Friday, July 01, 2005

No more funerals this year, please.

I hate the cocksuckers. I doubt that makes me in anyway remarkable. I'd be surprised if there were anyone out there who couldn't get enough of the fuckers, but that was a tough one today. Over five hundred people turned up at the church this morning, and out of a town of five thousand, that's a pretty good showing.

Personally, I didn't really know what I was doing there. I knew Emma well enough to stop on the street and pass the time of day with, but we weren't friends. Still, sometimes shit happens that, for no reason you can interpret or even express, fucks with your head. All you can do is gather with as many other people who feel the same way and channel it and hope that can help you work it out. As it happened I realised what I was doing there as soon as the reverend started with the sermon. He laid it out pretty quickly; he knew what we were all doing there. Yes, we'd gone to say goodbye, to support one another, et cetera; but also we'd gone to church to gang up on God for doing this to us. Even those of us who don't believe, we nevertheless wanted to know why. That's right: I, for one, went there looking for answers from a God I don't believe exists. What was I expecting?

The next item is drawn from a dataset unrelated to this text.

each molecule of precursor, the mean absolute error was 1.57 eV (47% of the mean size) in rev-vdW-DF2, 1.59 (47%) in r²SCAN+rVV10, 1.94 (57%) in optB88-vdW and 1.76 (52%) in RPBE. Every one was too far uphill in every method, so the methods' spread doesn't show this error. VASP repeated three of them in all but RPBE, and was a further 0.05 to 0.36 eV uphill (2% to 13% of the error). In rev-vdW-DF2, 93 differences between them of over 0.3 eV (5.1 on average) were 15% off, and 95% had the right sign. So rev-vdW-DF2 missed our pass mark (0.5 eV and 15%). For 3 that burn two precursors' ligands, the mean absolute error was 5.53 eV (8.9% of the mean size) in rev-vdW-DF2, 4.46 (7.1%) in r²SCAN+rVV10, 5.67 (9.1%) in optB88-vdW and 4.88 (7.8%) in RPBE. So rev-vdW-DF2 missed our pass mark (the same).", "Against 15 barriers of small molecules on Ru, Rh, Ir and NiAl, derived from measurements (three are those of functionals that match molecular beams, one of them RPBE), the mean absolute error was 0.41 eV (46% of the mean size) in rev-vdW-DF2, 0.50 (55%) in r²SCAN+rVV10, 0.35 (39%) in optB88-vdW and 0.16 (18%) in RPBE. On average rev-vdW-DF2 put the 7 from the gas 0.56 eV (77%) too low, the 5 splittings on the surface 0.29 eV (31%) too low and the 3 recombinations 0.28 eV (22%) too high. In rev-vdW-DF2, 29 differences between them of over 0.2 eV (0.87 on average) were 58% off, and 86% had the right sign. So rev-vdW-DF2 missed our pass mark (0.2 eV and 25%, with differences under 50% off and 85% right in sign). RPBE met it. Trends between faces are barely tested. No measured case had a halogen, a precursor or a large ligand, or was on Mo or a silicide.", "Against 9 binding energies of H, O and small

I went along in grief, and confusion, and anger looking for some kind of answers and what did I get?

All I learnt today, staring at a coffin containing nothing but the inanimate flesh of an eighteen year old girl, was that I wish I had known her better. And if it happened tomorrow that I suddenly needed to make some account of my life I'd only be able to admit to the missed opportunities rather than the seized ones.